Spiderwort, Ohio Spiderwort, Widow’s Tears Tradescantia ohiensis

Viewed from a historical perspective, the present popularity of planting native plants in gardened landscapes is a relatively new development in America.  

Within certain circles of plant-savvy people it was, and may still be, often said, usually sarcastically, that no American native plant ever received proper recognition in its homeland until it had been to England, given a pedigree by English gardeners and then presented back to Americans as a plant worth knowing about.  

Case in point: while indigenous Americans undoubtedly had their own awareness, uses and names for these plants (as well as all other plants that grew around them), the genus name, Tradescantia, comes from John Tradescant, the younger, who was an English botanist, plant explorer and eventual gardener to Charles I. John Tradescant explored Virginia in a series of trips (at least between 1628 and 1637) and brought back some of these species to England where they became aristocratic members in the gardens of Charles I and Charles II.  

The common name, Spiderwort, has several explanations. Some have it that the three petaled flowers (which can be lighter or darker blue/purple/reddish, even white) resemble a large squatting spider. Another attributes the property of the sap of the plant forming, when a stem is broken open, thin strands like those of a spider’s web. A third likens the thick cluster of wavy hairs found on the stamens of each flower to a spider’s efforts.  

Bees of all sorts nectar on these flowers, and although the blooming period for this perennial is around six weeks, each flower lasts less than one full day. They open pert and eager in the morning but begin wilting long before the end of the day, turning into a jelly-like fluid (which stains, and brings us to the third common name: widow’s tears). On sunny days the longevity of each flower is shorter; it is somewhat longer on gray days.

▶ **PROBLEM TO SOLVE**
In the spiderwort passage, whose name is the source of the genus name Tradescantia?

▶ **DATA EXTRACTS**

trigonal Ge₂Sb₂Te₅, uniaxially strained by +1% along [11̄00], zero transverse strain by rev-vdW-DF2 -> elastic strain energy 0.743 meV atom⁻¹, longitudinal stress in uniaxial tension (+) or compression (−) 0.815 GPa
O₆Pb₂TiZr (Fm3̄m, cubic), under an applied pressure of 2.5 GPa by r2SCAN -> enthalpy relative to the P4/mmm phase -22.80 meV atom⁻¹
Al₃GaIn₂N₆ (P3m1, trigonal), under an applied pressure of 5 GPa by PBEsol+D3(BJ) -> electron effective mass 0.18 m0
CuPt-ordered As₂GaIn by r2SCAN (remark: doubtful: the gap is so narrow that the bands may be crossed or inverted) -> computed minimum direct band gap 0.126 eV [lab value: Ga0.5In0.5As (alloy, F-43m): band gap 0.81 eV]
W3Mo2 (Fmmm), -2.4% biaxial strain in the (100) plane by EAM (force field) -> volume per atom 15.4 A^3/atom
Ge₆PbSn (Pm, monoclinic) by PBE -> minimum distance from Pb to its nearest neighbors 2.699 Å, longest Pb–neighbour distance in the first coordination sphere 2.752 Å
Mo₃ReS₅Se₃ (P3m1, trigonal), biaxial ε∥ = +1.6%, (0001) plane by optB88-vdW -> DOS within ~0.4 eV of EF 0.249 states/eV per atom, spin polarisation near the Fermi level 8.07 %, maximum local spin moment 0.220 Bohr magnetons
zinc-blende AlP (F4̄3m, cubic), ε_[110] = +2.4%, uniaxial by LDA (remark: doubtful: the result may have an error that comes from the set-up or the analysis) -> electron effective mass 0.34 m0
TaCu (P-6m2) by EAM (force field) -> minimum optical phonon frequency ω_min at the Γ point (imaginary modes negative) 74.54 cm⁻¹
AlAs₂Ga (Cm, monoclinic), Cm site ordering by PBE -> E_form -0.41 eV atom⁻¹
MgO₂Sn (P4mm, tetragonal) by PBE0@PBE -> computed electronic band gap 3.14 eV
NbO₅Ta (Pm, monoclinic) by PBEsol (remark: doubtful) -> mh* (harmonic average over directions) 2.107 m0
CoNiRu₂ (P3m1, trigonal), fixed Ru₂IrNi cell by PBEsol -> DOS within ~0.2 eV of EF 1.294 states/eV per atom, spin polarisation near the Fermi level -26.07 %, maximum local spin moment 1.698 Bohr magnetons
Br₃Cl₃Cs₂Pb₂ (P4̄m2, tetragonal) by r2SCAN -> computed minimum direct band gap 2.090 eV [lab value: CsPbBr1.5Cl1.5 (alloy, Pnma): band gap 2.72 eV]
NiPtRu₂ (P6̄m2, hexagonal) by PBEsol -> DOS within ~0.2 eV of EF 1.248 states/eV per atom, orientationally averaged unscreened plasma frequency 5.863 eV, ωp (basal plane) 6.217 eV, bare c-axis plasma frequency ωp,c 5.082 eV, ρ × λ (directional average) 6.494 10⁻¹⁶ Ω m², bulk resistivity × MFP, basal plane 6.062 10⁻¹⁶ Ω m²
H₆K₂Pt (Fm3̄m, cubic) by PBEsol -> polycrystalline shear modulus in the Voigt-Reuss-Hill approximation 9.53 GPa, polycrystalline Young's modulus (Hill) 24.35 GPa, elastic stiffness coefficient c11 30.33 GPa, elastic stiffness coefficient c12 12.15 GPa, elastic stiffness coefficient c44 9.84 GPa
Simulation summary

When tetragonal Y2Pt3CuGe4 (P-4m2) is calculated with DFT-r2SCAN, the formation energy is -0.85 eV/atom. When Zr2IrGe2 (C2/m) is calculated with DFT-r2SCAN, the formation energy is -0.89 eV/atom. When Ca2WO5 (Pnma) is calculated with DFT-r2SCAN, the formation energy is -2.93 eV/atom. When tetragonal Rh4PdGa5 (P4/mmm) is calculated with DFT-r2SCAN, the formation energy is -0.69 eV/atom. We ran DFT-r2SCAN on tetragonal MoAlP (I4mm) and found that its formation energy is -0.52 eV/atom. We ran r2SCAN+rVV10 on rhombohedral K3Ag3CdBr8 (R-3m) and found that its formation energy is -1.15 eV/atom. We ran DFT-r2SCAN on CoNi6Ga (P4/mmm) and found that its formation energy is -0.14 eV/atom. We ran DFT-r2SCAN on cubic Ra4Au (Pm-3m) and found that its formation energy is -0.32 eV/atom. When yavapaiite-type SrGe(PO4)2 (C2/m) is calculated with DFT-r2SCAN, the formation energy is -2.55 eV/atom. When Co5Mn3O16 (Cm) is calculated with r2SCAN+U, the formation energy is -1.18 eV/atom. We ran DFT-r2SCAN on tetragonal Pr5Si3 (I4/mcm) and found that its formation energy is -0.65 eV/atom. We ran DFT-r2SCAN on Ni3Co3S8 (R-3m) and found that its formation energy is -0.54 eV/atom. When SrPaF6 (Fm-3m) is calculated with DFT-r2SCAN, the formation energy is -4.12 eV/atom. When monoclinic La3MgPt (C2/m) is calculated with DFT-r2SCAN, the formation energy is -0.55 eV/atom. When zircon-type DyVO4 is calculated with DFT-r2SCAN, the formation energy is -3.32 eV/atom. When orthorhombic HfTa2C2 (Immm) is calculated with DFT-r2SCAN, the formation energy is -0.77 eV/atom.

With r²SCAN, we obtain for Ba4YIr3O12 in C2/m an asymptotic Curie temperature of -3.9 K. With r²SCAN+U, we obtain for Tl3CrF6 in P21/c an asymptotic Curie temperature of 0.21 K.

{"compound": "N2SiTi3", "space_group": "P63/mmc", "system": "interstitial P atom (P_i)", "method": "r2SCAN meta-GGA", "P binding energy (one added atom) [eV]": -2.06, "relaxation volume of one P interstitial [Å³]": 11.6, "net cell magnetic moment change ΔM for one added P atom [μB]": 0.00}
{"compound": "L12 AgCu3", "system": "interstitial P atom (P_i)", "method": "r2SCAN meta-GGA", "P binding energy (one added atom) [eV]": -0.36, "relaxation volume of one P interstitial [Å³]": 19.0, "net cell magnetic moment change ΔM for one added P atom [μB]": 0.00}
{"compound": "C3GaTi2Zr2", "space_group": "P63/mmc", "system": "interstitial P atom (P_i)", "method": "r2SCAN meta-GGA", "remark": "with the framework broken", "P binding energy (one added atom) [eV]": 0.69}
{"compound": "alpha-Si3N4", "space_group": "P31c", "system": "interstitial P", "method": "r2SCAN meta-GGA", "P binding energy (one added atom) [eV]": -5.61, "relaxation volume of one P interstitial [Å³]": 7.1, "net cell magnetic moment change ΔM for one added P atom [μB]": 1}
{"compound": "Rh17S15", "space_group": "Pm-3m", "system": "interstitial P", "method": "r2SCAN meta-GGA", "P binding energy (one added atom) [eV]": 0.56, "relaxation volume of one P interstitial [Å³]": 10.6, "net cell magnetic moment change ΔM for one added P atom [μB]": 0.00}
{"compound": "Nb2O3", "space_group": "C2/c", "system": "interstitial P", "method": "r2SCAN meta-GGA", "remark": "with the framework broken", "P binding energy (one added atom) [eV]": -3.96}
{"compound": "GeMn5Si2", "space_group": "Amm2", "system": "interstitial P atom (P_i)", "method": "r2SCAN meta-GGA", "P binding energy (one added atom) [eV]": 0.11, "relaxation volume of one P interstitial [Å³]": 8.6, "net cell magnetic moment change ΔM for one added P atom [μB]": -1.3}
{"compound": "Cd3MgTe4", "space_group": "Amm2", "system": "interstitial P atom (P_i)", "method": "r2SCAN+rVV10", "P binding energy (one added atom) [eV]": -2.45, "relaxation volume of one P interstitial [Å³]": 19.7, "net cell magnetic moment change ΔM for one added P atom [μB]": 1}
{"compound": "C4HfNb3", "space_group": "Pm-3m", "system": "interstitial P atom (P_i)", "method": "r2SCAN meta-GGA", "remark": "with one C atom pushed out of its site", "P binding energy (one added atom) [eV]": -4.74, "relaxation volume of one P interstitial [Å³]": 20.7}
{"compound": "IrPt2", "space_group": "P-3m1", "system": "interstitial P atom (P_i)", "method": "r2SCAN meta-GGA", "P binding energy (one added atom) [eV]": -0.82, "relaxation volume of one P interstitial [Å³]": 19.5, "net cell magnetic moment change ΔM for one added P atom [μB]": 0.00}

First-principles data

Crystal  Space group  Method  Cell volume per atom [Å³ per atom]
Ag3Zn6Al  P21/m  r²SCAN  15.1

Simulation summary

| Formula | Space group | Case | Method | Remark | Result |
|---|---|---|---|---|---|
| (11-20) CaHgO2 surface | P63/mmc | 7.1 Å slab | HISS | doubtful: it includes the strain energy of another functional's geometry | surface energy 0.60 J/m2 |
| Cu3Si | Pmmn | - | vdW-DF2 | - | density of states N(E) averaged over approximately EF ± 0.4 eV 0.260 states/eV per atom |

Formula & Symmetry & System & Method & Tensile surface stress averaged over directions [N/m] \\
\hline
(111)-oriented ScRhAu$_2$ surface & P4/mmm & ScRhAu$_2$-terminated, with ScRhAu$_2$ beneath & r2SCAN meta-GGA & 2.6 \\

DFT results

[hybrid DFT (HSE06)] As7 Ca2 I1 (P2_13): computed bandgap energy = 1.92 eV
[G0W0 with spin-orbit coupling] K6Li5TlBa5Zn6GeF36 (Cm): computed bandgap energy = 6.78 eV
[hybrid DFT (HSE06)] La3PaO7 (Cmcm): computed bandgap energy = 4.69 eV
[hybrid DFT (HSE06)] CsLuO2 (P63/mmc): computed bandgap energy = 4.00 eV
[hybrid DFT (HSE06)] Mn1 O6 Sr2 Ta1 (I4/m): computed bandgap energy = 2.52 eV
[DFT (r2SCAN)] Al2 Co1 Mo3 Ti2 (C2/m): computed bandgap energy = 0.00 eV
[an optimally tuned hybrid with spin-orbit coupling] Ruddlesden-Popper Sr2TiO4 (I4/mmm): computed bandgap energy = 4.04 eV; vs experiment: band gap 3.25 eV (powder, photoelectrochemical photocurrent spectrum)
[r2SCANh] La16Ir15SbO48 (P-1): computed bandgap energy = 1.52 eV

Calculations on ScMgB<sub>4</sub>(10-12) [P6/mmm] with r²SCAN yield a surface formation energy of 2.2 J/m^2.
Calculations on skutterudite Ge<sub>3</sub>Ir<sub>2</sub>Se<sub>3</sub>(10-14) with r²SCAN yield a surface formation energy of 1.2 J/m^2.
Calculations on In<sub>2</sub>ZrSe<sub>3</sub>(10-1) [P2<sub>1</sub>/m] with r2SCAN+rVV10 yield a surface formation energy of 0.2 J/m^2.
Calculations on Cd<sub>2</sub>Ge<sub>2</sub>AsP<sub>3</sub>(101) [C2] with r²SCAN yield a surface formation energy of 0.7 J/m^2.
Calculated properties

NbSnSSe3, two-dimensional crystal, lattice fixed to that of VSnSSe3 by GGA-PBE -> DOS within ~0.2 eV of EF 0.453 states/eV per atom
Sc3YB2N6 (space group No. 8), -2% (100) biaxial strain by GGA-PBEsol (remark: doubtful) -> harmonic mean of the directional hole effective masses 1.476 m_0
InGaAlP3 (space group No. 8) by SevenNet-0 (machine-learned potential) -> mean atomic volume 22.5 Å^3/atom
Hg2Zn3S4Se (space group No. 44), +3% [100]/[010] shear strain by Stillinger-Weber (force field) -> strain energy 1.154 meV per atom, shear component of the stress tensor 0.551 GPa
Pt3Ni5Si4 (space group No. 156), +0.75% (10-10) biaxial strain by GGA-PBEsol -> DOS within ~0.4 eV of EF 0.418 states/eV per atom, strain energy 0.672 meV per atom, average of the two in-plane principal stresses (tension taken as positive) 1.325 GPa
MgHgZn2O4 (space group No. 8) by GGA-PBEsol -> average distance from the Hg site to its 4 nearest neighbors 2.229 Å
WSSe, two-dimensional crystal, both in-plane lattice constants changed by +1.6% by HSE06@PBE (remark: doubtful) -> electron affinity χ 3.31 eV
Lu2GaScO6 (space group P-6m2), +1.5% shear strain between [11-20] and [1-100] by DFT-LDA -> calculated direct gap Eg,dir 2.817 eV
InGaSb2 (space group No. 156) by PET-OMat-S (machine-learned potential) -> Hill shear modulus 20.84 GPa, Hill-averaged Young's modulus 53.04 GPa, stiffness matrix element C11 68.15 GPa, stiffness matrix element C12 27.96 GPa, stiffness matrix element C13 18.82 GPa, stiffness matrix element C33 82.81 GPa
NbTi2VSi4 (space group No. 47) by r²SCAN (remark: doubtful: it includes the strain energy of another functional's geometry) -> formation energy -0.43 eV/atom
xenotime-type scandium(III) phosphate, +1.5% axial strain along [110] at fixed cross-section by r²SCAN (remark: doubtful) -> average electron effective mass 2.75 m_0
AgHg2InSe4 (space group No. 8) by MACE-MPA-0 (machine-learned potential) -> compression modulus 39 GPa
1. Mo5N6Nb (space group C2/m), uniaxial [001] strain of +3%: vdW-DF density of electronic states g(E) within roughly 0.4 eV on either side of the Fermi level 0.462 states/eV per atom
2. AsAuGaP (space group Pm): optB88-vdW density of electronic states g(E) within roughly 0.4 eV on either side of the Fermi level 0.390 states/eV per atom
3. Sn4Si4C5Ge3 (space group Pm), -1.5% biaxial strain in the (100) plane: LDA density of electronic states g(E) within roughly 0.4 eV on either side of the Fermi level 0.142 states/eV per atom
4. C3HfTa2 (space group P21/m): GGA-PBE density of electronic states g(E) within roughly 0.4 eV on either side of the Fermi level 0.276 states/eV per atom
5. Hf2MoO8W (space group Cmmm): LDA density of electronic states g(E) within roughly 0.4 eV on either side of the Fermi level 0.495 states/eV per atom, electron spin polarization in an energy window around E_F 6.53 %, largest single-site spin moment (m_max) 1.620 μB
6. Ge3LiSr2 (space group Pnnm): GGA-PBEsol density of electronic states g(E) within roughly 0.4 eV on either side of the Fermi level 0.253 states/eV per atom
7. HfVO4 (space group Pmc21): r²SCAN density of electronic states g(E) within roughly 0.4 eV on either side of the Fermi level 0.125 states/eV per atom, electron spin polarization in an energy window around E_F 99.18 %, largest single-site spin moment (m_max) 0.783 μB
8. Ca2H4Ni (space group Cmmm): GGA-PBE density of electronic states g(E) within roughly 0.4 eV on either side of the Fermi level 0.303 states/eV per atom
9. S4Se4Sn3Ti (space group C2/m), (010) biaxial strain, ε_∥ = +3%, ε_⊥ = 0: LDA density of electronic states g(E) within roughly 0.4 eV on either side of the Fermi level 0.352 states/eV per atom, strain energy 11.55 meV/atom, average of the two in-plane principal stresses (tension taken as positive) 2.456 GPa
10. SbZn (space group Pbca), using the CdSb cell parameters: LDA density of electronic states g(E) within roughly 0.4 eV on either side of the Fermi level 0.095 states/eV per atom
11. Ti4Nb2C3N3 (space group Pm), -0.8% biaxial strain in the (001) plane: GGA-PBEsol density of electronic states g(E) within roughly 0.4 eV on either side of the Fermi level 0.335 states/eV per atom, strain energy 2.292 meV/atom, average of the two in-plane principal stresses (tension taken as positive) -4.463 GPa
12. Cu3Au-type MnPt3, ↑↓↑↓ spin stacking of (111) planes: GGA-PBE density of electronic states g(E) within roughly 0.4 eV on either side of the Fermi level 1.010 states/eV per atom, largest single-site spin moment (m_max) 3.789 μB, energy relative to the FM-initialized state 188.3 meV per Mn atom [lab value: MnPt3 (Pm-3m): ordered moment 3.6 μB (for Mn, 77 K, neutron diffraction with magnetization)]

First-principles data

[HSE06] ordered Hf₀.₇₅Zr₀.₂₅Se₁.₂₅Te₀.₇₅ (Pm, No. 6): calculated energy gap between occupied and unoccupied states = 0.000 eV
[r2SCAN+D3(BJ)] BAlSb₂ (P4̄m2, No. 115), substitutional zinc impurity at the boron site, 25% Zn: calculated energy gap between occupied and unoccupied states = 0.000 eV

zinc-blende AlAs (F-43m), Fe on Al's site, neutral, 5 unpaired electrons | GGA-PBEsol | distance from Fe to As (the 4 nearest As) 2.40 Å | stretching force constant between Fe and As (the 4 nearest As) 5.5 eV/Å²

Simulation summary

Q: What does MACE-MPA-0 (machine-learned potential) give for AgCuMgSnTe$_4$ (space group I$\bar{4}$) (+2% uniaxial strain along [001], other dimensions held)?
A: The elastic strain energy is 1.837 meV atom⁻¹ and the uniaxial tensile stress (negative in compression) is 0.893 GPa.

Q: What does hybrid DFT (HSE06) give for AlBNP (space group P3m1)?
A: The computed electronic band gap is 2.2 eV.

At the r2SCAN+rVV10 level, Y3Te2Se in I4/mmm shows an Y-4d N(E_F) per eV per Y atom of 0.86, a Te-5s N(E_F) per eV per Te atom of 0.009, a Te-5p N(E_F) per eV per Te atom of 0.083 and a Se-4p N(E_F) per eV per Se atom of 0.047.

▶ **WRITTEN ANSWER**
John Tradescant, the younger, an English botanist, plant explorer and eventual gardener to Charles I.